I was ten when my parents put me on a plane bound for Miami. Before passengers left the airport in Havana, the Communists would strip each of all valuables. Children were not exempt. When they saw I had an American quarter, they pounced on it. Let me tell you, no one’s greedier than a Communist.

In 1959 when dictator Fulgencio Batista left the island, the country was happy. People thought life would improve. Instead, within a year, life began to get worse. Suddenly, food became scarce—in Cuba, of all places! And not just food, everything: shoes, toothpaste, books, deodorant, cars, gasoline, furniture, comic books, toys, nails, pencils, hammers. Store shelves were empty. People had to form long lines when a store got a shipment. To make things worse, there were always the stooges in line who would start pro-government chants, which everybody was expected to join.

The Soviet Union would send stuff over, like cans of food teeming with deadly botulism. People learned to avoid Soviet food unless they had a death wish. They also sent Soviet films, which were so bad, so plotless, so mind-numbing, that they would empty movie theaters. Even the mice would scurry away.

The Terrors Were Mental as Well as Physical

And there was the persecution, the paranoia. In every street block there was one official informer who would stick his nose into everyone’s business, especially having an ear out for any comments the regime might disapprove.

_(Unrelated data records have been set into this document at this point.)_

Calculated results with some random noise added

When S on O's site next to a vacancy of Hf in monoclinic HfO2 is calculated with approximate HSE06 (remark: the host may rearrange around S_O–v_Hf(+4); S_O–v_Hf can rearrange into a lower defect; the host may rearrange around v_Hf(0)), the binding energy (positive if they attract) (S_O(+4) + v_Hf(0) → S_O–v_Hf(+4)) is 8.79 eV.
We ran approximate HSE06 on As occupying one Ge site next to the B-on-Ge substitution in germanium and found that its pair binding energy at total charge 0 is 0.6 eV.
When Sn on In's site next to a vacancy of O in bixbyite In2O3 is calculated with approximate HSE06, the energy released by the reaction Sn_In(+1) + v_O(+2) → Sn_In–v_O(+3) is -1.16 eV.
We ran approximate HSE06 on As on Si's site next to interstitial F in diamond cubic Si [Fd-3m] and found that its binding energy for E_F pinned at mid-gap is 0.14 eV.
We ran approximate HSE06 on Zn at a site normally held by Al immediately neighbouring one La atom in place of a host Al atom in α-Al2O3 and found that its binding energy (positive if they attract) (Fermi level at mid-gap) is 0.61 eV.
When the first-neighbour pair formed by the V_Zn defect and the Li_Zn substitutional defect in wurtzite ZnO is calculated with approximate HSE06 (remark: Li_Zn probably holds its hole too weakly here), the pair binding energy for a Fermi level at the conduction band's bottom is -0.88 eV.
When an oxygen interstitial beside a silicon vacancy in β-Si3N4 is calculated with approximate HSE06 (remark: the host may rearrange around v_Si–O_i(-6); v_Si–O_i(-6) may not be converged; v_Si–O_i can rearrange into a lower defect; v_Si(-4) may not be converged; v_Si can rearrange into a lower defect; the host may rearrange around O_i(-2)), the binding energy of the pair in charge state -6 is -1.45 eV.
When Ti substituting for Si directly beside the V_C defect in 4H-SiC is calculated with approximate HSE06, the binding energy (positive if they attract) (Ti_Si(0) + v_C(-2) → Ti_Si–v_C(-2)) is 3.1 eV.
When one N atom in place of a host O atom and W substituting for Hf side by side in HfZrO4 [Pc] (an ordered alloy) is calculated with approximate HSE06 (remark: the host may rearrange around N_O–W_Hf(+7); N_O–W_Hf(+7) may not be converged; the host may rearrange around N_O(+7); N_O(+7) may not be converged; a level of N_O–W_Hf may be missing), the equilibrium binding energy at the host's own trapped hole's level is -1.36 eV.
We ran approximate HSE06 on C on N's site next to a vacancy of B in c-BN (remark: C_N–v_B can rearrange into a lower defect) and found that its binding energy (attraction positive) for C_N(-1) + v_B(-1) → C_N–v_B(-2) is 0.83 eV.
We ran approximate HSE06 on the B_Mg-Na_Mg pair in MgO [Fm-3m] and found that its binding energy of the pair in charge state -2 is -0.46 eV.
When Mg on the Ga sublattice in the first coordination shell of substitutional O on the N site in wurtzite GaN is calculated with approximate HSE06, the binding energy of the pair in charge state 0 is 0.67 eV.
We ran approximate HSE06 on the nearest-neighbour configuration of a single Al atom replacing Si and Al on the Si sublattice in α-quartz SiO2 and found that its binding energy of the -2 complex is -1.17 eV.
When Mg substituting for Zr paired with C at a site normally held by O at nearest-neighbour distance in monoclinic ZrO2 is calculated with approximate HSE06, the stabilization energy of the pair in C_O(+2) + Mg_Zr(-2) → C_O–Mg_Zr(0) is 1.48 eV.
We ran approximate HSE06 on a nearest-neighbor pair of a missing oxygen atom and an yttrium atom occupying a hafnium site in zircon-type HfSiO4 and found that its reaction energy gain for Y_Hf(-1) + v_O(-2) → Y_Hf–v_O(-3) is -1.13 eV.
When substitutional Te on the As sublattice next to Te in place of one As atom in zinc-blende GaAs [F-43m] is calculated with approximate HSE06, the binding energy with pair and constituents neutral is -0.02 eV.
We ran approximate HSE06 on Sn on the Ga site paired with interstitial H in crystalline InGaZnO4, with Ga and Zn ordered in rows and found that its binding energy (attraction positive) for Sn_Ga(+1) + H_i(+1) → Sn_Ga–H_i(+2) is -0.79 eV.
We ran approximate HSE06 on substitutional Al on the Ga site adjacent to one Mg atom in place of a host Ga atom in monoclinic Ga2O3 and found that its binding energy with the Fermi level at the conduction band's bottom is 0.33 eV.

The schools added a new innovation to education: brainwashing. The new regime wasn’t just praised by the teachers and the textbooks. Children were encouraged to spy on and denounce their parents to their teacher if they overheard a wrong comment. The teacher would then pass on the information to the newly created secret police.

Children were told to close their eyes and ask God for a toy, then open their eyes. Nothing. Then they were told to close their eyes ask Fidel Castro for a toy. A toy would be put on their desks and they were told to open their eyes. Christmas was abolished.

Cubans began to learn the literal meaning of totalitarianism. The regime’s grip was on every facet of society: politics, literature, art, economy, entertainment, food, social affairs. It was total. By contrast, in the run-of-the-mill dictatorship, if you did not mess with the government, the government did not mess with you. In fact, if you were oblivious to politics, you did not even know it was there, but with totalitarianism, there was no escape, no privacy. The regime wanted your labor, your money, your children, your soul.

Then I Found the Communists Inside My Refuge

Since Cuba was following the script that always happens when Communists take over a country, the next phase was the mass exodus of people, beginning in 1961. In the long run around 20 percent of the population fled the prison island, half going to Florida. There is no telling how many ended up at the bottom of the sea, courtesy of storms, sharks, and machine guns on patrol boats. But when Cubans arrived in Florida, Mexico, Spain, or Costa Rica, thinking that we left the Communists behind, lo and behold, we had to deal with a new set of Communists.

I’ve met quite a few of them over the years. Most Americans don’t like to think that there are Americans who are Communists—only foreigners should be Communists. Even Americans who are Communists get offended at being called Communists. Whenever they would find out I’m from Cuba they would grin and say they admired Fidel Castro or Che Guevara, expecting me to join in. They would always get upset if I told them what life was like under the dictatorship. They didn’t want to hear anything I had to say.

The important fact for them was that Castro and Che hated America. Soon they began to develop a racist hatred for Cuban-Americans, which spread to many in the media to the point that Pat Oliphant of The Washington Post once floated the idea that American citizens of Cuban background should not be allowed to vote in national elections. I never heard any liberals being outraged by that.

No sooner had the guns gone silent in Cuba did Hollywood began to crank out pro-Castro and anti-exile movies: “Cuban Rebel Girls,” “Cuba,” “Havana,” “Scarface,” “Creature from the Haunted Sea,” “The Godfather 2,” “The Motorcycle Diaries,” “Che,” “Che,” and still more “Che.” And since history is for leftists not a scholarly subject but an instrument of power to manipulate and mold, historical facts were distorted. In one film, Batista, who was a black man, was actually portrayed as a white blonde. (Incidentally, Allan Ryskind’s “Hollywood Traitors” is a truly priceless, highly detailed, book on Communists in the film industry.)

Don’t Give Those Murderous Communists a Thing

When the old, psychotic dictator finally died, I kept hearing in the news and on YouTube about all the good things about him, like he was the George Washington of Cuba, and supposedly invented athletics, and Cuba’s health care system is the best in the world. It didn’t help my cousin, who died from beriberi due to malnutrition, since the health system is reserved for Communist Party members and foreigners who will spread good news about the revolution through films like “Sicko.” Also, other countries, from Costa Rica to Switzerland, have good health care and athletics, and they did not see the need to impose dictatorship, censorship, secret police, or starvation.

Anyway, Castro finally kicked the bucket and was cremated. I hope they sealed the lid on the container real good and sent it to the bottom of the ocean, to make sure he doesn’t come back from the dead, like one of those demons you hear about. However, the geriatric leadership continues with Raul Castro and his cohorts.

But to return to the possible rollover in policy, don’t forget an important aspect. The Communist regime is bankrupt. It took a beautiful, prosperous country and, as with every country Communists control, ran it to the ground. Through the years, the government has taken out loans and in every case has defaulted. The regime wants to take out additional loans in the United States with which to buy food, weapons, etc. Then they can default again, and since the American banks will get stiffed, that will be frosting on the cake. I hope President Trump nixes this little ploy.